Or, if you know exactly how many decimal places you need, you can scale it up by that magnitude, and use ints instead.

I.e., if you need 2 decimal places, use ints * 100, and print like this:

print ($a/100),".","($a%100),"\n";

Replies are listed 'Best First'.
Re: Re: Re: strange rounding behaviour
by srawls (Friar) on May 19, 2001 at 00:03 UTC
    I had written a well thought out reply to this, but then by browser crashed, so I'll just provide some points on why this script fails:

  • First of all, it's syntactically invalid (this, I assume, is just a type): you provide a " before ($a%100), I assume that isn't meant to be there. Also, you need to place parentheses around your print call so all of the items you want to send go to print.
  • Second, It doesn't account for the fact that the computer cannot store the floating point numbers accurately.
  • Third, it produces output like this: (when the typos are corrected)
    1.23.23 4.345.34 5.523.52
    You see, you print ($a/100), but if that is a decimal, then it will print (decimal and all!), and then the added decimal will print, not what you want.
  • Last, it doesn't round. The middle number should read 4.35 (after being rounded), but your code (ignoring the extra decimal and just reading from the last), makes it 4.34.

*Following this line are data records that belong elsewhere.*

Computed values

Compound & Symmetry & System & Theory & Remark & Result \\
\hline
Nb2O2F3 & C2/c & (001) surface, 8.1 Å film & SOGGA & - & electron work function 3.84 eV \\
MgLa2VO6 & R-3 & neutral V-on-La antisite, 30-atom cell, from the pure elements & HSE06 & doubtful: it includes the strain energy of another functional's geometry & E$_{form}$ 4.15 eV \\
Ge4TeSe3 & R-3m & - & rVV10 & - & cell volume per atom 26.6 A^3/atom \\
Zr10AlSnSb4 & C2 & neutral Zr vacancy (6-fold site), 32-atom cell & r2SCAN+SOC & - & density of states within about 0.4 eV of the Fermi energy 0.690 states/eV per atom \\
Ca3RhGa3Ge2 & P-62m & neutral Ge-on-Ga antisite, 27-atom cell, from the pure elements & HSE06 & doubtful: it includes the strain energy of another functional's geometry & E$_{form}$ -0.03 eV \\
SnGe$_{5}$Si$_{2}$ & Pm & neutral Si vacancy (site 2 of 2), 32-atom cell, from the pure elements & vdW-DF3-opt2 & doubtful: it includes the strain energy of another functional's geometry & E$_{form}$ 1.17 eV \\
Ca$_{2}$Zn$_{3}$(1 0 0) surface & Immm & 4.4 Å film & GGA-PBEsol & - & electron work function 2.93 eV \\
Ga$_{3}$Al$_{5}$P$_{2}$As$_{6}$ & R3m & neutral As vacancy (site 3 of 6), 48-atom cell, from the pure elements & GGA-PBEsol & - & E$_{form}$ 3.27 eV \\
ZrSnO$_{4}$ & I$\bar{4}$m2 & - & PET-MAD-S 1.6+D3(BJ) (machine-learned potential) & - & cell volume per atom 14.0 A^3/atom \\
Ge$_{3}$S$_{2}$Se & P2$_{1}$/m & - & HSE06 & - & calculated largest E$_{g}$ near the Fermi energy 0.892 eV; calculated energy of the lowest unoccupied state relative to the highest occupied state 0.892 eV \\
NbSnS$_{2}$Se$_{2}$ & P$\bar{3}$m1 & In incorporated on the Sn sublattice, 1 in 4 & LDA & doubtful: it includes the strain energy of another functional's geometry & ΔE$_{sub}$ 0.07 eV \\
KNaCdSnS$_{4}$(1 0 0) surface & I$\bar{4}$ & 10.5 Å film & SCAN+rVV10 & - & ionization potential 6.24 eV \\
ScHfCu & - & (100) film, about 8 Å thick, with Au for the outermost Cu & GGA-PBEsol & - & degree of spin polarisation around E$_{F}$ 0.44 % \\
VMoMn4 & F-43m & neutral V vacancy, 24-atom cell & GGA-PBEsol & - & density of states within about 0.4 eV of the Fermi energy 1.365 states/eV per atom \\
FePt$_{2}$Ni & C2/m & - & HSE06 & - & net spin moment 1.41 μB/atom \\
Cu6NbWTe8 & P-4m2 & neutral Te-on-Cu antisite (site 2 of 3), 32-atom cell & HSEsol & doubtful: a missing or small moment may come from starting with too little spin, or none & density of states within about 0.4 eV of the Fermi energy 0.230 states/eV per atom \\
TaW3S2Se6 & P3m1 & - & rev-vdW-DF2 & - & density of states within about 0.4 eV of the Fermi energy 0.216 states/eV per atom \\
TiNiAl$_{2}$(11$\bar{2}$0) surface & P3m1 & 5.6 Å film & EAM (force field) & - & E$_{surf}$ 1.28 J/m² \\
Pd$_{3}$B$_{2}$ & R$\bar{3}$c & - & r²SCAN & - & formation energy -0.15 eV per atom \\
Pd2AuSn4 & R-3m & (0001) surface, 9.2 Å film & optB86b-vdW & - & electron work function 4.19 eV \\
PtNiF$_{2}$ & R$\bar{3}$m & neutral Pt-on-Ni antisite defect, 36-atom cell, from the pure elements & LDA & doubtful: it includes the strain energy of another functional's geometry & E$_{form}$ 4.15 eV \\
Li$_{6}$AsSb & P$\bar{6}$m2 & neutral O in an interstitial position, 24-atom cell, from the pure elements & r²SCAN & doubtful: it includes the strain energy of another functional's geometry & E$_{form}$ -2.58 eV \\
Pd$_{5}$Se & C2/m & - & r²SCAN & - & formation energy -0.10 eV per atom \\
ZrAuGe$_{2}$ & P4/nmm & - & HSE06 & doubtful: it includes the strain energy of another functional's geometry & formation energy -0.46 eV per atom \\
NiCuZnAl & P4mm & - & HSE06 & doubtful: it includes the strain energy of another functional's geometry & formation energy -0.35 eV per atom \\
SrPt3P & C2/m & La substituting for Sr, 1 in 6 & r2SCAN+rVV10+SOC & doubtful: the cells may differ in a second way, such as a distortion that only some of them made, so their differences needn't come from the stated change & density of states within about 0.4 eV of the Fermi energy 0.380 states/eV per atom \\
Hf$_{2}$IrSi$_{2}$(1 0 0) surface & Immm & 7.5 Å film & r²SCAN & - & electron work function 4.38 eV \\
BaCrS$_{3}$ & P6$_{3}$/mmc & Al incorporated on the Cr sublattice, 1 in 6 & HSE06 & - & density of states within about 0.4 eV of the Fermi energy 0.317 states/eV per atom; degree of spin polarisation around E$_{F}$ 59.46 %; net spin magnetization integrated over the cell 9.079 μB; maximum atom-resolved spin moment 2.762 μB \\
La$_{2}$CuZn$_{4}$Al$_{3}$ & P$\bar{4}$m2 & neutral Zn vacancy (site 3 of 3), 30-atom cell, from the pure elements & HSE06 & doubtful: it includes the strain energy of another functional's geometry & E$_{form}$ 1.16 eV \\
Y$_{2}$Pt$_{8}$P & Cm & neutral Pt vacancy (site 2 of 5), 33-atom cell, from the pure elements & r2SCAN+SOC & doubtful: it includes the strain energy of another functional's geometry & E$_{form}$ 1.88 eV \\
La4Co2Sn5 & C2/m & - & r²SCAN & - & average distance from La to its 10 nearest neighbors 3.383 Å \\
CdHgZn2Se4 & P1 & - & HISS & - & calculated largest E$_{g}$ near the Fermi energy 1.585 eV; calculated energy of the lowest unoccupied state relative to the highest occupied state 1.585 eV \\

Computed values

When IrPS [P213] (+2.4% uniaxial strain along [001]) is calculated with evGW0@r2SCAN, the theoretical E_gap is 2.3 eV.

We ran PET-OMAD-S+D3(BJ) (machine-learned potential) on In2P2S2TeSe5 [P1] and found that its ΔEf is -0.2 eV per atom.

When Ga3PNSb [Cm] is calculated with SevenNet-0 (machine-learned potential), the atomic volume is 20 Å³/atom.

We ran HSE on ScInOSe2 [P4/nmm] and found that its average DOS within approximately ±0.2 eV of the Fermi level is 0.223 states/eV per atom, its arithmetic mean of the Voigt and Reuss shear moduli is 21.02 GPa, its Hill-averaged Young's modulus is 52.98 GPa, its Poisson's ratio from the Hill-averaged bulk and shear moduli is 0.261, its aggregate compressional wave velocity VP is 3.482 km/s and its transverse sound velocity vt of the polycrystalline aggregate is 1.981 km/s.

We ran r2SCAN+SOC on MnSnF6 [Fm-3m] (remark: not the ground state) and found that its magnetization M is 0.6 μB/atom.

We ran optPBE-vdW on Bi3AsSe3Te3 [R3m] and found that its directionally averaged hole effective mass (harmonic mean) is 0.244 m_0.

We ran GGA-PBEsol on Sc2InAlN4 [P2/m] and found that its bulk modulus B is 212 GPa.

When Al4PAs3 [P-4m2] is calculated with GGA-PBEsol, the static relative permittivity is 11.

We ran r²SCAN on BaHfP2O8 [P-3m1] (+1.5% biaxial strain in the (0001) plane) and found that its perpendicular strain ε⊥ along the (0001) normal is -1.056 %.

When Pd3Ge [Pm-3m] is calculated with revTPSS, the average DOS within approximately ±0.2 eV of the Fermi level is 0.292 states/eV per atom and the mean Fermi velocity ⟨vF⟩ is 2.222 10⁵ m/s.

When CaN2Cl2 [C2/m] is calculated with rVV10, the ΔEf is -1.6 eV per atom.

When RuAl5 [I4/mcm] is calculated with r²SCAN, the ρph(300 K) in the ab plane is 52.38 μΩ-cm, the c-axis electron-phonon resistivity at 300 K is 50.58 μΩ-cm, the dimensionless electron–phonon coupling λel-ph is 0.596 and the electron mean free path λ (300 K) is 3.795 nm.

We ran r2SCAN+rVV10 on NbSnO4 [P213] and found that its atomic volume is 14 Å³/atom.

We ran SOGGA on Cu3Sc3SeS5 [P31m] (remark: doubtful: it relaxed to a cell whose proportions differ from the given one's by over 8%) and found that its theoretical E_gap is 0.5 eV.

When TaNbW2C2 [P3m1] is calculated with DFT-LDA, the theoretical E_gap is 0.0 eV.

When CoAlSb [F-43m] is calculated with optPBE-vdW, the average DOS within approximately ±0.2 eV of the Fermi level is 0.525 states/eV per atom, the mean Fermi velocity ⟨vF⟩ is 5.695 10⁵ m/s, the arithmetic mean of the Voigt and Reuss shear moduli is 50.81 GPa, the Hill-averaged Young's modulus is 131.9 GPa, the c11 is 175.8 GPa and the c12 is 74.98 GPa.

When SrCaSc4O8 [F-43m] (+2.25% biaxial strain in the (110) plane, other dimensions held) is calculated with rigid-ion Morse (force field) (remark: without LO-TO splitting), the highest optical phonon frequency at Γ is 750 1/cm.

When WPt5 [P-62m] (at 1.5 GPa) is calculated with GGA-PBEsol, the average DOS within approximately ±0.2 eV of the Fermi level is 1.074 states/eV per atom.

We ran r²SCAN on InGaSTe2 [Cc] (-1.5% biaxial strain in the (001) plane, other dimensions held) and found that its average nearest-neighbor distance ⟨dNN⟩ is 2.428 Å, its min. Te–1NN distance is 2.637 Å and its longest Te–X distance (X = first-shell neighbor) is 2.848 Å.

We ran GGA-PBEsol on Nb3TiC4 [Cmmm] (remark: without LO-TO splitting) and found that its highest optical phonon frequency at Γ is 705 1/cm.

Experiment gives RuSi (cubic) a density of 8.246 g/cm³. When ruthenium monosilicide [C2/m] is calculated with GGA-PBEsol, the mass density is 7.373 g/cm3, the average nearest-neighbor distance ⟨dNN⟩ is 2.357 Å, the lattice constant a is 7.028 Å, the lattice parameter b is 4.080 Å, the cell parameter along the c axis is 4.680 Å and the ∠(a, c) of the conventional cell is 119.9 deg.

When VPd3 [Pm-3m] (+2.4% biaxial strain in the (111) plane) is calculated with GGA-PBEsol (remark: not the ground state), the average DOS within approximately ±0.2 eV of the Fermi level is 1.187 states/eV per atom, the mean Fermi velocity ⟨vF⟩ is 2.137 10⁵ m/s, the spin polarisation in the vicinity of the Fermi level is 88.62 %, the largest on-site spin moment is 1.365 Bohr magnetons, the elastic strain energy is 19.57 meV per atom and the mean in-plane normal stress in the tension-positive convention is 8.677 GPa.

When V2Ni5Pd [I4/mmm] is calculated with r²SCAN, the mass density is 8.944 g/cm3, the average nearest-neighbor distance ⟨dNN⟩ is 2.539 Å, the lattice constant a is 5.108 Å, the cell parameter along the c axis is 7.141 Å, the Pd–neighbour distance averaged over the 12 closest atoms is 2.544 Å and the Ni–neighbour distance averaged over the 12 closest atoms is 2.544 Å.

When LuInGa2N4 [P3m1] is calculated with r²SCAN, the ΔEf is -0.7 eV per atom.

    The 15 year old, freshman programmer,
    Stephen Rawls
      Right, the " was a typo, and, as I mentioned, if you know the amount of decimal places you need, you scale up, and get rid of decimals entirely. That way you don't have rounding errors due to the inaccuracy of IEEE floating point representation, and it is quite a bit faster (well, it was way back when; I'm not sure now)

      And, yes, you are correct, it doesn't round. I wasn't giving a whole block of code to use, just a quick bit to give an example on how it would be done.

      I used to do this all the time, about 15 years ago, when most computers did not have FPU's, and were much more inaccurate.